- Exercise directions -
According to the page text on segment registers, which register specifies the location of the memory area used as a pushdown stack?

- Page text -
Suppose the DS register contains 0410H. The full address of the
byte that is copied into AL is obtained as follows:
2
0410 Segment
+ 0200 Offset
--------
06100 Complete (absolute) address
Note that the segment register is shifted one hex digit to the left
before performing the addition. Offsets of program instructions are
combined with the CS (Code Segment) register. For example, the
statement
JMP 0100H
says to jump to offset 0100H relative to the current code segment.
If the CS register contains 0215H, the complete address to which
the processor will jump is obtained as follows:
0215 Segment
+ 0100 Offset
--------
02250 Complete (absolute) address
The two other segment registers are SS (Stack Segment), which
specifies the location of an area of memory used as a pushdown
stack, and ES (Extra Segment), which the programmer is free to use
for any purpose.

- Given data -
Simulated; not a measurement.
{"property": "core-level binding energies and their shifts (XPS)", "surface": "Ru(0001), with a full layer of H in fcc hollows", "species": "SiI4 (silicon tetraiodide), after a reaction on the surface. It is split into I3Si (bonded to the surface's Ru) and I (bonded to the surface's Ru). Within the adsorbate 1 I–Si bond opened. Within the slab 3 Ru–H bonds formed.", "structure_from": "r²SCAN+rVV10 in our DFT code relaxed it, after a search with a learned potential. That search was for the whole adsorbate and met this product on the way, so other products may lie lower, and the barrier to it wasn't calculated. In that functional it lies at -1.12 eV from the clean slab and the free adsorbate.", "series": ["Core levels of the products of the adsorption of the compounds SiX4 on Ru(0001), with a full layer of H in fcc hollows, changing the ligands", "Core levels of the products of the adsorption of the compounds MI4 on Ru(0001), with a full layer of H in fcc hollows, changing the central atom M", "Core levels of the products of the adsorption of SiI4 on Ru(0001), changing how the surface is ended"], "slab": "The slab was cut from the bulk crystal, with 4 atomic layers. The lowest 2 are held at the bulk's places. Here its cell has 64 Ru, 16 H, Si and 4 I in all, on 1.01 nm², which makes 0.99 of the added species per nm².", "definition": "A binding energy is the energy that takes one electron out of that atom's core shell, with the other electrons relaxed and the nuclei held, as in the main line of an X-ray photoelectron spectrum (XPS). It counts from the Fermi level. For a shift from a gas, the clean face's work function is added. A shift is this line less the other, so that a positive one is a higher binding energy. Its initial-state part is the change in the depth of the shell's Kohn–Sham level without a hole, and its final-state part is the rest, which is negative where the hole is better screened. Satellites, multiplets and vibrations are left out.", "method": "Plane-wave PAW DFT in VASP 6.6.1, in r²SCAN, RPBE and PBEsol, all on that one structure, with a cutoff of 450 eV, real-space projectors, Gaussian smearing of 0.15 eV, a shifted 3×3 mesh, and the Coulomb kernel cut off across the vacuum. The PAW files are Ru, H, Si_GW and I. Each energy is the difference of two self-consistent total energies, with and without the hole (ΔSCF). The hole is spherical and has no spin, and the rest of the core is frozen. The runs have no spin. The electron goes to the Fermi level. Our own classical correction, for a charge and its mirror image with the calculated dipole, takes out the repulsion of the hole's periodic images. Charges are Bader's, from critic2, and count the hole's own. They're only a rough guide to a shift, since a hole makes its atom's basin swell, and the border between two atoms of one element moves easily. So a species' gain of Bader electrons overstates what the hole draws from the slab, most of all where its atom is bonded to the surface. A bond here is a distance within about 0.4 Å of the sum of two covalent radii.", "scale": "The calculation gives only differences, so each functional is made to match one measured line of each element, which no shift depends on: Si 2p3/2 at 107.1 eV in SiH4 gas (our estimate from the 107.3 eV that Ozaki et al., 2016 give for Si 2p, which we take for the doublet's centre); I 3d5/2 at 627.56 eV in HI gas (as given by Beach, 1985); Ru 3d5/2 at 280 eV from the Fermi level in ruthenium (as given by the X-Ray Data Booklet).", "known_errors": "Our lab check was on faces of metals, clean and with atoms or small molecules. r²SCAN missed 19 measured shifts of the substrate's own top atoms by 0.07 eV on average, or 20% of their mean size (RPBE by 0.06 eV and PBEsol by 0.06 eV), and by 0.1 at most, and had the right sign in 15 of the 15 of 0.2 eV or more. It missed 34 binding energies by 0.20 eV on average, or 0.05% (RPBE by 0.26 eV and PBEsol by 0.27 eV), and by 0.7 at most. In a change of those from one species or surface to another it missed by 0.29 eV, or 23% of the changes' mean size. That met our own marks. It had no case like this one, with such a species on this sort of substrate, so these values' errors may be larger. In the tests by which we chose the PAW files, r²SCAN's shifts between molecules differed on average from those of all-electron PySCF, whose whole core relaxes, by 0.06 eV for Si (2%; 6 molecules; 0.06 eV in the final-state part alone), 0.22 eV for I (4%; 3 molecules; 0.36 eV in the final-state part alone) and 0.32 eV for Ru (5%; 3 molecules; 0.07 eV in the final-state part alone). In tests on Al, Cu or Ru, a line moved by 0.02 eV on average and 0.07 at most with the holes twice as far apart, at the same coverage (6 holes, in PBEsol); by 0.01 eV on average and 0.02 at most with a finer k-mesh (6 holes, in PBEsol); by 0.04 eV on average and 0.14 at most with a cutoff of 600 eV and exact projectors (6 holes, in r²SCAN). At the top of a tall species the holes' distance moved one by 0.11 eV. No thicker slab of a metal was tested. No shift of a surface species from a free molecule was checked against measurements, and such a one also has the error of the face's vacuum level. The lines are for this coverage, and include the field of the species in the other cells. In three PBEsol tests outside metals, a quarter of the coverage moved a line by 0.14 to 0.37 eV, or 14 to 27% of the species' change to the vacuum level. A line also depends on its structure: bonds 0.02 Å shorter moved one molecule's Hf 4f by 0.22 eV.", "substrate": {"about": "Its own lines are of a hole in a supercell of 96 atoms of the bulk crystal, at the slab's calculated lattice. The scales' crystals have lattices of their own, so even a pure metal's line can differ a little from the one that sets its scale.", "binding_energy_eV": {"Ru 3d5/2": {"r²SCAN": 279.99, "RPBE": 280.0, "PBEsol": 279.99}}, "clean_face's_work_function_eV": {"r²SCAN": 5.0, "RPBE": 4.84, "PBEsol": 5.03}, "work_function_with_the_species_in_r²SCAN_eV": 5.22}, "lines": [{"line": "Si 2p3/2", "atom": "Si1", "which_is": "Si in I3Si, bonded to 3 I, and to Ru of the surface", "atoms_like_it_with_itself": 1, "bond_lengths_ang": {"I": [2.5, 2.51, 2.51], "surface Ru": [2.41]}, "height_over_the_clean_face's_outermost_heavy_atom_ang": 2.7, "binding_energy_eV": {"r²SCAN": 100.85, "RPBE": 100.8, "PBEsol": 100.9}, "shifts": [{"from": "free SiI4's Si bonded to 4 I", "eV": {"r²SCAN": -2.94, "RPBE": -2.87, "PBEsol": -2.79}, "initial-state_part_in_r²SCAN_eV": -0.77, "final-state_part_in_r²SCAN_eV": -2.17}], "in_r²SCAN": {"bader_charge_without_and_with_the_hole_e": [1.47, 0.38], "species'_gain_of_bader_electrons_with_the_hole": 1.07, "correction_for_the_hole's_images_already_included_eV": -0.01}}, {"line": "I 3d5/2", "atom": "I2", "which_is": "I, bonded to 3 Ru of the surface", "atoms_like_it_with_itself": 1, "bond_lengths_ang": {"surface Ru": [2.73, 2.76, 2.76]}, "height_over_the_clean_face's_outermost_heavy_atom_ang": 2.3, "binding_energy_eV": {"r²SCAN": 619.47, "RPBE": 619.56, "PBEsol": 619.61}, "shifts": [{"from": "free SiI4's I bonded to Si", "eV": {"r²SCAN": -2.04, "RPBE": -2.02, "PBEsol": -1.87}, "initial-state_part_in_r²SCAN_eV": 0.83, "final-state_part_in_r²SCAN_eV": -2.87}], "in_r²SCAN": {"bader_charge_without_and_with_the_hole_e": [-0.07, 0.12], "species'_gain_of_bader_electrons_with_the_hole": 0.86, "correction_for_the_hole's_images_already_included_eV": 0.0}}, {"line": "I 3d5/2", "atom": "I3", "which_is": "I in I3Si, bonded to Si", "atoms_like_it_with_itself": 3, "bond_lengths_ang": {"Si": [2.51]}, "height_over_the_clean_face's_outermost_heavy_atom_ang": 3.7, "binding_energy_eV": {"r²SCAN": 619.22, "RPBE": 619.26, "PBEsol": 619.26}, "shifts": [{"from": "free SiI4's I bonded to Si", "eV": {"r²SCAN": -2.29, "RPBE": -2.33, "PBEsol": -2.23}, "initial-state_part_in_r²SCAN_eV": -0.34, "final-state_part_in_r²SCAN_eV": -1.95}], "in_r²SCAN": {"bader_charge_without_and_with_the_hole_e": [-0.46, 0.04], "species'_gain_of_bader_electrons_with_the_hole": 0.72, "correction_for_the_hole's_images_already_included_eV": -0.04}}, {"line": "Ru 3d5/2", "atom": "Ru4", "which_is": "surface Ru bonded to 3 H and 9 Ru, and to Si of the species", "atoms_like_it_with_itself": 1, "bond_lengths_ang": {"H": [1.75, 1.77, 1.77], "Ru": "2.69 to 2.88", "species Si": [2.41]}, "height_over_the_clean_face's_outermost_heavy_atom_ang": 0.3, "binding_energy_eV": {"r²SCAN": 279.9, "RPBE": 279.89, "PBEsol": 279.84}, "shifts": [{"from": "the substrate's own line", "eV": {"r²SCAN": -0.1, "RPBE": -0.1, "PBEsol": -0.15}, "initial-state_part_in_r²SCAN_eV": -0.21, "final-state_part_in_r²SCAN_eV": 0.11}], "in_r²SCAN": {"bader_charge_without_and_with_the_hole_e": [-0.01, -0.32], "correction_for_the_hole's_images_already_included_eV": 0.0}}, {"line": "Ru 3d5/2", "atom": "Ru5", "which_is": "surface Ru bonded to H and 12 Ru", "atoms_like_it_with_itself": 3, "bond_lengths_ang": {"H": [1.97], "Ru": "2.59 to 2.76"}, "height_over_the_clean_face's_outermost_heavy_atom_ang": -2.1, "binding_energy_eV": {"r²SCAN": 280.05, "RPBE": 280.06, "PBEsol": 280.05}, "shifts": [{"from": "the substrate's own line", "eV": {"r²SCAN": 0.06, "RPBE": 0.06, "PBEsol": 0.05}, "initial-state_part_in_r²SCAN_eV": 0.09, "final-state_part_in_r²SCAN_eV": -0.03}], "in_r²SCAN": {"bader_charge_without_and_with_the_hole_e": [0.05, -0.25], "correction_for_the_hole's_images_already_included_eV": 0.0}}, {"line": "Ru 3d5/2", "atom": "Ru6", "which_is": "surface Ru bonded to 3 H and 9 Ru, and to I of the species", "atoms_like_it_with_itself": 3, "bond_lengths_ang": {"H": [1.86, 1.86, 1.87], "Ru": "2.65 to 2.75", "species I": [2.76]}, "height_over_the_clean_face's_outermost_heavy_atom_ang": 0.1, "binding_energy_eV": {"r²SCAN": 279.79, "RPBE": 279.81, "PBEsol": 279.79}, "shifts": [{"from": "the substrate's own line", "eV": {"r²SCAN": -0.21, "RPBE": -0.19, "PBEsol": -0.21}, "initial-state_part_in_r²SCAN_eV": -0.15, "final-state_part_in_r²SCAN_eV": -0.06}], "in_r²SCAN": {"bader_charge_without_and_with_the_hole_e": [0.17, -0.14], "range_of_the_like_atoms'_initial-state_shifts_from_this_one_eV": [-0.06, 0.02], "correction_for_the_hole's_images_already_included_eV": 0.0}}], "agreement_of_the_functionals": {"shifts_whose_sign_they_agree_on": 4, "shifts_whose_sign_they_disagree_on": 0, "other_shifts_within_0.1_eV_of_zero_in_one_or_more": 2, "their_mean_span": "0.08 eV, or 7% of the shifts' mean size"}, "clean_face's_top_atoms'_binding_energies_in_r²SCAN_eV": ["Ru bonded to 3 H and 9 Ru, 0.0 Å deep: 279.77", "Ru bonded to 12 Ru, 2.1 Å deep: 280.10"], "structure": {"about": "In Å, with z along the outward normal. The atoms with lines are numbered, and the rest of the species and the slab's nearest atoms follow.", "cell_ang": [[10.788, 0.0, 0.0], [-5.394, 9.343, 0.0], [0.0, 0.0, 21.0]], "atoms": ["Si1 0.00 0.00 0.00", "I2 1.41 4.03 -0.40", "I3 -0.88 -2.12 1.01", "Ru4 0.03 0.09 -2.41", "Ru5 1.38 5.60 -4.85", "Ru6 0.01 4.80 -2.66", "I 2.22 0.25 1.12", "I -1.44 1.73 1.10", "H 0.03 1.68 -1.68", "H -1.40 -0.63 -1.66", "H 1.41 -0.73 -1.68", "H -1.38 4.04 -1.70", "H 1.38 4.03 -3.66", "H 0.00 6.41 -1.71", "Ru 1.38 7.13 -6.94", "Ru 0.03 4.79 -6.94", "Ru 2.73 4.79 -6.94", "Ru 1.38 7.17 -2.73", "Ru -1.32 5.57 -4.82", "Ru -2.66 -1.44 -4.84", "Ru 0.04 7.90 -4.84", "Ru -1.32 -2.22 -2.74", "Ru -2.68 4.78 -2.73", "Ru -1.32 7.14 -2.73", "Ru -1.31 -3.77 -4.82", "Ru 0.01 3.21 -4.84", "Ru 1.40 -2.24 -2.76", "Ru -1.36 2.45 -2.73", "Ru 2.76 4.80 -2.64", "Ru -2.68 0.12 -2.75", "Ru 2.75 3.22 -4.85", "Ru 1.40 2.44 -2.67"]}, "run_times": ["the ground state of a slab in VASP, in PBEsol and then RPBE and then r²SCAN (85 atoms): 1,016 s on 16 vCPUs (AMD EPYC).", "a core hole of a slab in VASP, in PBEsol and then RPBE and then r²SCAN, 6 runs (85 atoms): 1,685 to 2,556 s each on 16 vCPUs (AMD EPYC)."]}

- Output -
SS (Stack Segment)